Claims of racial bias loom over case
On the eve of jury selection, Decuir sent her attorneys to the Court of Appeal seeking an “emergency stay” of the trial. She said that black people were sentenced more severely than other defendants and that this ought to be addressed before the trial began. Judge Alexandra Robert Gordon had said this could be dealt with afterwards – having previously rejected Decuir’s claim that prosecutors charged black defendants like her with more serious offences than similarly situated defendants of other races.
The appeal court rejected the request, saying that “[u]nder the circumstances presented, which include petitioner’s delay, petitioner has not persuasively explained why this court should interrupt the ongoing trial proceedings to resolve the issues raised in the petition”. The state supreme court refused to review.
These claims were made under the Racial Justice Act, a 2020 law which allows defendants to receive preferential treatment if they can show racial bias in arrests, prosecutions, convictions or sentencing.
Critics say the Act significantly impairs California’s ability to prosecute and punish violent criminals. They attack the “fiction” that disparities in arrest and incarceration rates are a result of anything other than actual differences in rates of crimes being committed.
A broad-daylight murder of a city senior
Shortly before 8:00am on Sunday July 16 2017, security camera footage shows Ed French sitting on the wall of Twin Peaks scenic overlook while taking photographs and drinking from a cup.
Eight minutes after French arrives, Decuir and Mims approach him from behind. Mims pulls an item away from French causing him to fall backwards off the wall at which point Decuir draws a handgun and fires a single shot at his torso. Mims, say prosecutors, then kicks the dying man.
No more than twenty seconds elapse between the pair accosting French and Decuir shooting him.
They then make their escape in a dark gray Honda Accord taking French’s Canon Mk III camera with them which, less than an hour later, the pair attempted to fence near 7th and Mission.
Decuir’s day was eventful. Just after 11:30am – three and a half hours after murdering Ed French – she arrived at San Francisco’s Hall of Justice to visit gang member Danquay Johnson in jail.
And at 2:55pm she was temporarily placed in handcuffs by SFPD officers after she crashed her car after failing to negotiate a highway off ramp.

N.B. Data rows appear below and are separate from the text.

* Be4SSe4Zn (space group Pca21, no. 29), missing zinc atom: ML-DFT-HSE06 (remark: further charges may be stable) trap level Et − Ev (0/-1) 0.7 eV
* La2Ti2O7 (space group C2/m), Zr on La's site: ML-r²SCAN with HSE06 band edges (remark: further charges may be stable) trap level Et − Ev (0/-1) 5.2 eV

Properties predicted by machine learning for real and hypothetical materials (not simulated directly):

formula	space group	case	method	remark	result
Ir5Ta	P4/mmm	(111) slab	ML-r2SCAN	-	r²SCAN ΔE_ads(S) -2.75 eV
lanthanum orthoantimonate (LaSbO4)	P2_1/c	-	ML-HSE06	-	electronic part of the relative permittivity (εel) 3.75
Bi2Hg2Cd12ThLi4Te15	P4	-	ML-r2SCAN+rVV10	-	G-modulus 13.2 GPa
amorphous As42Ge12Ga24S22	-	-	ML-HSE06	a learned potential made the glass	predicted band gap (tail states excluded) 1.99 eV
amorphous As32Si6Se62	-	-	ML-r2SCAN+D3	a learned potential made the glass	per-atom formation energy -0.09 eV per atom
amorphous Zr58Sc17Hf16Ti9 oxide	-	-	ML-r2SCAN	a learned potential made the glass	ε(0) 22.9
(Be,Pa)Ox-inserted amorphous SiO2/HfO2 (inserted cations: 50% Be, 50% Pa)	-	-	ML-r2SCAN	a learned potential made the glass; this method failed a lab check; the HfO2 is largely crystalline	ΔVt -0.064 V
SiNb2O7	Pnna	-	ML-r2SCAN+rVV10	-	predicted band-gap energy 3.01 eV
Be2PH	Pm	-	ML-r2SCAN	-	predicted band-gap energy 2.03 eV
CdBi4Te7	P-3m1	-	ML-r2SCAN	-	G-modulus 14.8 GPa
amorphous 57SiO2-43TiO2 (mol%)	-	-	ML-r2SCAN+rVV10	a learned potential made the glass	volumetric mass density 2.74 g cm⁻³
AlGa2Zn3	P6_3/mmc	neutral vacancy on the Zn sublattice (V_Zn), zinc-rich environment	ML-r2SCAN	-	E_f 0.00 eV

| Crystal | Symmetry | Functional | Result |
|---|---|---|---|
| tetragonal Zr₃Se₂ (001) surface | I4/mmm | ML-RPBE | ΔE_H (RPBE) 0.79 eV |
| orthorhombic CeCuGe₂ (131) surface | Cmcm | ML-RPBE | energy of adsorption of CO (GGA-RPBE) -0.70 eV |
Approximate values from a learned model for known or invented materials

With ML-r²SCAN+U, we obtain for Ca4Cu4O11 (space group P1) an electron band mass of 2.29 m0.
# Properties predicted by machine learning (not first-principles results)

[ML-r2SCAN] Al4Ag3CuLa2 (P-4m2): C_abs/V of a small sphere in water (400–700 nm) = 25 μm²/μm³
[ML-r2SCAN] InPt8Te2 (C2/m): maximum plasma energy ħω_p = 3.6 eV
[ML-PBEsol] Ga3AuCa2 (Fmmm): DOS at the Fermi level = 0.42 per eV per atom
[ML-r²SCAN+U] CdSe2O5 (R3), at T = 300 K: isochoric heat capacity per unit volume = 2.1 MJ/(m³ K)
[ML-r²SCAN + spin-orbit coupling] Ho3LaSe6 (P21/m): conduction band spin splitting parameter αc = 0.000 eV Å
[ML-r²SCAN+rVV10 shifted to the HSE06 gap] Fr3La3HgBi4S13 (P2/c): refractive index along the c axis at 589 nm = 3.0
[ML-r2SCAN] ZrCrAg2O6 (R3): energy of cohesion = 5.0 eV per atom
[ML-r²SCAN+rVV10 with HSE06 band edges] CaMg2As2(0001) covered by LaSeF(0001): conduction band step from CaMg2As2 to LaSeF = -0.9 eV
Estimates, from a fitted model

ML-estimated Young's modulus [GPa]:
AlCu₂Nd₂: 62
Fe₄Co₁₂Mg₅Gd₅Si₆: 160
Cmmm Ho2B6Ir3: 240
Ba₄Ge₂H₂O₉: 79
Dy₂Ge₂Mg₀.₄Zn₀.₆: 140
BrBMo: 90
ZnGeBiO: 60
Lu₂Ho₂Er₂Si₆O₂₁: 180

Compound; Symmetry; Functional; Result
CaCu2Al2; P4/nmm; ML-r²SCAN; intraband plasma frequency 5.95 eV
Zn₁₃Fe; P6/mmm; ML-r²SCAN; intraband plasma frequency 4.20 eV
RuInCaO₆; I4/mcm; ML-r²SCAN; intraband plasma frequency 0.94 eV
VScC₂; Pnma; ML-r²SCAN; intraband plasma frequency 2.77 eV
U₂KCs₃O₆; C2/m; ML-r²SCAN+rVV10; intraband plasma frequency 0.83 eV
AgHfZr₂C; P4/mmm; ML-r²SCAN; intraband plasma frequency 3.45 eV
Au₄Na₃Pd₄; Immm; ML-r²SCAN; intraband plasma frequency 4.36 eV
Cr₄BaTe₈; R3̄m; ML-r²SCAN+rVV10; intraband plasma frequency 1.80 eV
Ru₅Ta₃B₂; P4/mbm; ML-r²SCAN; intraband plasma frequency 2.70 eV
ZnAgTi; P6̄m2; ML-r²SCAN; r2SCAN plasma frequency 4.01 eV
SbAsP₂; R3m; ML-r²SCAN+rVV10; intraband plasma frequency 2.16 eV
In₄MgSc₂Y; R3̄m; ML-r²SCAN; intraband plasma frequency 3.91 eV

Estimates, from a fitted model

Table. ML-estimated bandgap [eV].
Rb2SnCl5.99Br0.01: 4.44
FeMn(IO3)4: 2.20
FeNO3: 2.40
HfO6Rb2Sc: 3.62
As4Ag15Se16Br3: 1.58
Cd3AgSbS5.4O0.6: 1.93
Eu2MnSi2S6O: 2.54
Co2HgGeSe2S2: 1.14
compound  symmetry  case  functional  VBM depth below vacuum [eV]
monoclinic BGaO$_3$(110)  C2/c  from the bulk band edges  ML-DFT-r2SCAN  8.27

Crystal, Space group, Functional, Remark, Result
RuMoNb3, "I4mm, tetragonal", ML-r²SCAN+rVV10, -, plasma frequency 5.23 eV
ScCo5, P6/mmm, ML-r2SCAN, -, predicted band gap 0.00 eV
junction between InAsSb (25% Sb) and In0.25Al0.75As0.3125Sb0.6875 (substrate: GaSb(001)), -, ML-HSE06 with spin–orbit coupling, this method failed a lab check, hole barrier from the first layer into the second 0.11 eV
"In3Pt gate on Al2O3, with 7 interfacial O atoms per nm²", -, ML-r2SCAN, a learned potential made the glass, unrelaxed work of separation 2.54 J/m²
| compound | theory | electron injection barrier [eV] |
|---|---|---|
| barium tungstate (101) with a rhodium(001) overlayer | ML-r2SCAN+rVV10 with HSE06 band edges | 2.5 |
| Si-ended lanthanum oxyorthosilicate (010) with a silver(001) overlayer | ML-r2SCAN+rVV10 with HSE06 band edges | 2.3 |
| magnesium titanate (0001) with a vanadium(110) overlayer | ML-r2SCAN+rVV10 with HSE06 band edges | 0.4 |
| Be(0001) on SiO2(100) (rutile structure) | ML-r2SCAN+rVV10 with HSE06 band edges | 3.4 |
| brookite-structured titanium dioxide (110) with a sodium(110) overlayer | ML-r2SCAN+rVV10 with HSE06 band edges | 0.2 |
| BaO-ended barium stannate (001) with a titanium nitride (001) overlayer | ML-r2SCAN+rVV10 with HSE06 band edges | -0.7 |
| Cu(001) on CdF2(111) (fluorite structure) | ML-r2SCAN+rVV10 with HSE06 band edges | 0.4 |
| Ir(111) on SiC(110) (zinc blende structure) | ML-r2SCAN+rVV10 with HSE06 band edges | 0.9 |
| strontium fluoride (111) with a sodium(110) overlayer | ML-r2SCAN+rVV10 with HSE06 band edges | 1.6 |
| yttrium orthovanadate (100) with a strontium(111) overlayer | ML-r2SCAN+rVV10 with HSE06 band edges | 0.2 |
| boron oxide (01−11) with an iridium(111) overlayer | ML-r2SCAN+rVV10 with HSE06 band edges | 4.0 |
| vanadium pentoxide (001) with a Cu₃Au(111) overlayer | ML-r2SCAN+rVV10 with HSE06 band edges | 0.5 |
| lanthanum oxide (0001) with a chromium(110) overlayer | ML-r2SCAN+rVV10 with HSE06 band edges | 1.1 |
| sodium chloride (001) with a CuZn(110) overlayer | ML-r2SCAN+rVV10 with HSE06 band edges | 3.4 |
| β-silicon nitride-structured silicon nitride (10−10) with a ruthenium aluminide (110) overlayer | ML-r2SCAN+rVV10 with HSE06 band edges | 3.5 |
| Nb(110) on GeO2(101) (rutile structure) | ML-r2SCAN+rVV10 with HSE06 band edges | 0.4 |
Formula & Functional & Interfacial energy per unit area (γ_int) [J/m²] \\
\hline
Ga2AsP(110) contacted by W & ML-r²SCAN & 1.82 \\
ZnO(10-10) contacted by ScB2 & ML-r²SCAN & -1.93 \\
GaP(110) contacted by Re3B & ML-r²SCAN & 1.66 \\
ZnSe(001) contacted by NiSi2 & ML-r²SCAN & 0.97 \\
H-terminated diamond(110) contacted by Ti2Pd & ML-r²SCAN & 0.86 \\
Si(100) contacted by Hf5Si3, with interfacial Hf & ML-r²SCAN & 0.71 \\
HfOs on Si(110), with segregated Hf & ML-r²SCAN & 0.55 \\
AlSb(001) contacted by NiSi & ML-r²SCAN & 1.12 \\
Si(111) contacted by TiNi2Ga & ML-r²SCAN & 0.06 \\
c-BN(001) contacted by ScPd2Ga & ML-r²SCAN & 3.44 \\
Mo2B on InP(001) & ML-r²SCAN & 1.03 \\
AlN(0001) contacted by TiS & ML-r²SCAN & 1.54 \\
ZnO(10-10) contacted by Nb3Ir & ML-r²SCAN & 0.57 \\
CdSe(000-1) contacted by BaSi6 & ML-r²SCAN & -1.42 \\
AlGaSb2(110) contacted by W2B & ML-r²SCAN & 1.77 \\
ZnTe(001) contacted by VSi2 & ML-r²SCAN & 1.74 \\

Later that evening Decuir, with Mims and two other friends, enjoyed a meal at a Benihana restaurant in Burlingame.

Six days before the killing, Lamonte Mims was released from jail by Judge Sharon Reardon, having been arrested for gun possession while on felony probation. Reardon’s decision was made on the basis of a ‘risk assessment’ prepared by the SF Pretrial Diversion Project – who claimed that a data input error led to their algorithm generating an erroneous recommendation to release Mims.
Almost two weeks after French’s death, on the morning of July 28 2017, Decuir and Mims robbed at gunpoint a couple visiting San Francisco from Italy. The tourists were taking photographs outside St Mary’s Cathedral when Mims pointed a semi-automatic pistol at the man’s chest.

Decuir later posted photographs on social media of the camera stolen from their victims and of an iPad purchased within hours of the robbery using a credit card also taken from them.
Decuir and Mims were charged with robbery on August 3 2017. Four days later the pair were charged with the murder and robbery of Ed French. On August 2 Decuir posted photographs on Instagram – where she went by the monicker Fanbanga – of her apparently outside a courtroom, captioned:
“[m]e & pops viben [fingers crossed emoji] [heart emoji] befo we step in these crackers court house [middle finger emoji] [police officer emoji]”
The still-operable Instagram account is used as a rallying point for Decuir’s supporters, and includes photos and videos taken while since she has been incarcerated in San Francisco County Jail.
Several commenters, using the hashtag #FreeFanBanga, express the hope that she will be released.
Heather Trevisan and Aaron Laycook appeared for the People. Decuir was represented by Mark Iverson and Darlene Comstedt. Mims was represented by Paul DeMeester and Cheryl Rich.